The NCBA Bank, which is associated with the Kenyatta family, is seeking to block Landmark Port Conveyors Ltd from auctioning 53 trucks and trailers belonging to Buzeki over a Sh. 118 million loan. NCBA says that the 53 trucks and trailers are part of the 289 trucks and 141 trailers bought using the Sh. 2.7 billion loan.
“The High Court last year allowed Landmark to auction the vehicles to recover Sh. 118 million after Buzeki defaulted on a debt repayment agreement signed in November 2018. NCBA, however, appealed the High Court decision saying it had a stake in the financing of Buzeki’s 53 trucks and trailers hence their sale by Landmark would dilute the security of the loan owed by the haulage firm,” the report in the Business Daily said.
The bank told the court that it is holding moveable and immoveable properties belonging to Buzeki, including the 53 trucks and trailers. These properties are security for the loan of Sh. 2.7 billion.
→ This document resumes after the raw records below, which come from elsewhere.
Formula & Symmetry & Functional & Interband contribution to ε$_{2}$ at 0.75 eV \\
\hline
Ag$_{2}$Pd$_{3}$Sn$_{3}$ & Pmmm & ML-r2SCAN meta-GGA & 53 \\
Nd$_{2}$GeSi & P2$_{1}$/m & ML-r2SCAN meta-GGA & 21.2 \\
EuZrAl$_{28}$V$_{3}$ & P312 & ML-r2SCAN meta-GGA & 83 \\
Ca$_{2}$PdGa$_{7}$ & P$\bar{4}$m2 & ML-r2SCAN meta-GGA & 32.2 \\
TaIr6Ga & P4/mmm & ML-r2SCAN meta-GGA & 40.1 \\
EuIn$_{2}$Mg$_{2}$Ga$_{2}$ & R$\bar{3}$m & ML-r2SCAN meta-GGA & 30.2 \\
PdIr$_{3}$B$_{2}$ & C2/m & ML-r2SCAN meta-GGA & 59 \\
Y$_{4}$Ir$_{7}$Si$_{6}$ & Im$\bar{3}$m & ML-r2SCAN meta-GGA & 11.5 \\
YPd9In2 & P4/mmm & ML-r2SCAN meta-GGA & 43.7 \\
Al$_{4}$In$_{3}$B$_{2}$Au$_{9}$ & I4/mmm & ML-r2SCAN meta-GGA & 77 \\
TaZn$_{5}$In$_{2}$ & Immm & ML-r2SCAN meta-GGA & 32.3 \\
Ca$_{2}$IrGa & P$\bar{3}$m1 & ML-r2SCAN meta-GGA & 24.2 \\
NbFeZn$_{4}$ & F$\bar{4}$3m & ML-r2SCAN meta-GGA & 36.9 \\
La$_{2}$Rh$_{4}$Ge$_{3}$Bi & P$\bar{4}$m2 & ML-r2SCAN meta-GGA & 46.8 \\
Dy$_{2}$Ir$_{3}$Si$_{5}$ & C2/c & ML-r2SCAN meta-GGA & 32.9 \\
SrSnRh2 & P4/mmm & ML-r2SCAN meta-GGA & 35.4 \\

Predictions of a model fitted to DFT for materials that may not exist:

compound; symmetry; case; functional; remark; result
orthorhombic La₃AgSiS₇; Aem2, orthorhombic; Mg-on-La substitution, at the defect's most favorable μ limit; ML-r2SCAN with HSE06 band edges; further charges may be stable; energy of defect formation with the Fermi level at the gap centre 0.9 eV
Nb2Al6Tl2S15; R-3; -; ML-r2SCAN; -; effective mass of holes 1.6 m0
Sr5Al2Sb6; Pbam; (110) surface; ML-r2SCAN+rVV10; -; specific surface energy 0.7 J m-2
single-layer BiOBr/1T-TaSe₂; -; -; ML-r2SCAN+rVV10; -; Wad (unrelaxed) 0.2 J m-2
melt-quenched amorphous CoFeP (atomic ratio Co:Fe:P = 57:21:22); -; -; ML-r2SCAN; a learned potential made the glass; density ρ 7.8 g/cm3
orthorhombic TaNb₂Tl₉Te₄S₈; Fdd2, orthorhombic; -; ML-r2SCAN+rVV10; -; effective mass of electrons 1.6 m0
tetragonal Cs₂PbSi; I4₁/a, tetragonal; -; ML-r2SCAN; -; electronic part of the relative permittivity at the r²SCAN level 7.6
KBSi9N3F5; P21/c; -; ML-r2SCAN; -; effective mass of electrons 0.7 m0
I-42d CuGaSe2(110) on I-42d CuInS2(101); -; -; ML-r2SCAN+rVV10; this method failed a lab check; work of separation 0.8 J m-2
monoclinic Ba₃Rh₂Zn; P2₁/c, monoclinic; (10-2) slab; ML-r2SCAN; -; specific surface energy 0.4 J m-2
Rb4SnAs2F14; P-1; -; ML-HSE06; -; estimated band gap 6.2 eV
monoclinic SrGa₂O₄; P2₁/c, monoclinic; Mn-on-Ga substitution, at the defect's most favorable μ limit; ML-r2SCAN with HSE06 band edges; further charges may be stable; energy of defect formation with the Fermi level at the gap centre 0.7 eV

ML-r²SCAN predicts that hexagonal HoAc (20-21) (P6_3/mmc) has a specific surface energy of 0.81 J m-2. ML-r²SCAN gives triclinic NiBe15O16 (121) (P1) a specific surface energy of 1.40 J m-2. ML-r2SCAN+rVV10 predicts that orthorhombic EuSr2Na3Sb2As (001) (Amm2) has a specific surface energy of 0.63 J m-2. ML-r2SCAN+rVV10 predicts that tetragonal InGeSbO6 (110) (P4_2nm) has a specific surface energy of 1.38 J m-2.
HgAlSi5As3 (P1); ML-r2SCAN+rVV10 shifted to the HSE06 gap; refractive index at 589 nm 4.39
K2CeScSe4 (P2/m); ML-r2SCAN+rVV10 shifted to the HSE06 gap; refractive index at 589 nm 2.28
HoBiO4 (C2/c); ML-r2SCAN shifted to the HSE06 gap; refractive index at 589 nm 2.45
C12H14O7 (P2_1); ML-r2SCAN+rVV10 shifted to the HSE06 gap; refractive index at 589 nm 1.65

Within ML-r2SCAN+rVV10, Sr5Ga2Bi [I4/mcm] is found to have a real part of the relative permittivity at 633 nm of 5.6.
Within ML-r2SCAN, SrPdAg [Cmcm] is found to have a real part of the relative permittivity at 633 nm of -4.4.
Within ML-r2SCAN, UBi3Pd15Pb [Amm2] is found to have a real part of the relative permittivity at 633 nm of -4.8.
Within ML-r2SCAN, Ca2Ge5P2Pd4Au2 [Pm-3m] is found to have a real part of the relative permittivity at 633 nm of -3.6.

1. Li4PbSe4 [P-421c]: ML-r²SCAN+rVV10 static k value 9.9
2. Co2Te3O8 [C2/c]: ML-r2SCAN static k value 13.4
3. CsKGd2Sb2Cl14 [P422]: ML-r²SCAN and r²SCAN+rVV10 static k value 9.6
4. Na3OsO4(OH)2 [P21/m]: ML-r²SCAN and HSE06 static k value 7.8
5. Sn₃GeS₄ [No. 146]: ML-r²SCANh static k value 18.4
6. CoV₂O₆ [No. 97]: ML-r²SCAN+U and HSE06 static k value 11.3
7. MgTiN₂ [No. 122]: ML-r2SCAN static k value 12.1
8. TbSnO3Cl [C2/m]: ML-r2SCAN static k value 10.9
9. Li₄YRu₃F₂₀ [No. 110]: ML-r²SCAN and HSE06 static k value 6.44
10. FeNbO2F4 [P21/c]: ML-r²SCAN+U and HSE06 static k value 16.4
11. LaYGa3Au3S6 [R-3]: ML-r²SCAN and r²SCAN+rVV10 static k value 15.6
12. SbFeO(AsO₄) [No. 2]: ML-r²SCAN+U and HSE06 static k value 12.0
13. MgHfSb₂F₁₂ [No. 143]: ML-r2SCAN static k value 11.7
14. YCrF₆ [No. 148]: ML-r²SCAN+U and HSE06 static k value 5.66
15. Sn₃W(AsO₄)₆ [No. 146]: ML-r2SCAN static k value 8.4
16. Fr2Cu3ZrF12 [R-3m]: ML-r²SCAN and HSE06 static k value 9.5
17. LiBa₂AlO₄ [No. 11]: ML-r2SCAN static k value 17.4
18. Ag2Zn2SiO5 [P-1]: ML-r²SCAN+U and HSE06 static k value 8.8
19. AsPS₂ [No. 1]: ML-r²SCAN and r²SCAN+rVV10 static k value 9.0
20. FeScGaAlN₄ [No. 4]: ML-r2SCAN static k value 13.2
21. Sn₉Sb₂Se₂S₁₃ [No. 12]: ML-HSE06+D3 static k value 77
22. Rb₃Ti₃In₂Br₁₆Cl [No. 166]: ML-r²SCAN+U+rVV10 and HSE06 static k value 11.8
23. BaAlO4 [P1]: ML-r²SCAN+U static k value 9.7
24. BiSBr [No. 160]: ML-HSE06+D3 static k value 23.6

“The lender told the court that it had become the owner of the assets and that Landmark had no right over them. It sought to stop Landmark from selling the 53 trucks and trailers, which have since been attached by Moran Auctioneers,” the report said.
Justices Roselyn Nambuye, Hannah Okwengu and Daniel Musinga on Friday ruled in favour of NCBA’s concerns. “If the properties are sold, and the bank succeeds in its appeal, the appeal may be rendered nugatory as the bank will have already lost the securities for the amount loaned to Buzeki,” the bench ruled.
This means that the trucks disputed by NCBA will not be sold. “They also directed NCBA to deposit Sh. 60 million in an interest-earning account within 30 days, failing which Landmark will be free to sell the trucks and trailers. The debt dispute stems from a deal in which the haulage firm had entered into a sale agreement with Landmark, a freight and warehousing firm, on August 7, 2015, to purchase two pieces of prime land worth Sh. 340 million in Mombasa,” the report said.
It further stated: Landmark paid Buzeki Enterprises Sh. 105 million for the deal in which the transport firm was expected to discharge a mortgage accrued in one of the properties after receiving the deposit but failed to do so. Buzeki later asked Landmark to review the agreement, prompting the latter to demand a refund of its money. Landmark moved to court and successfully managed to attach the 53 trucks and trailers in contention.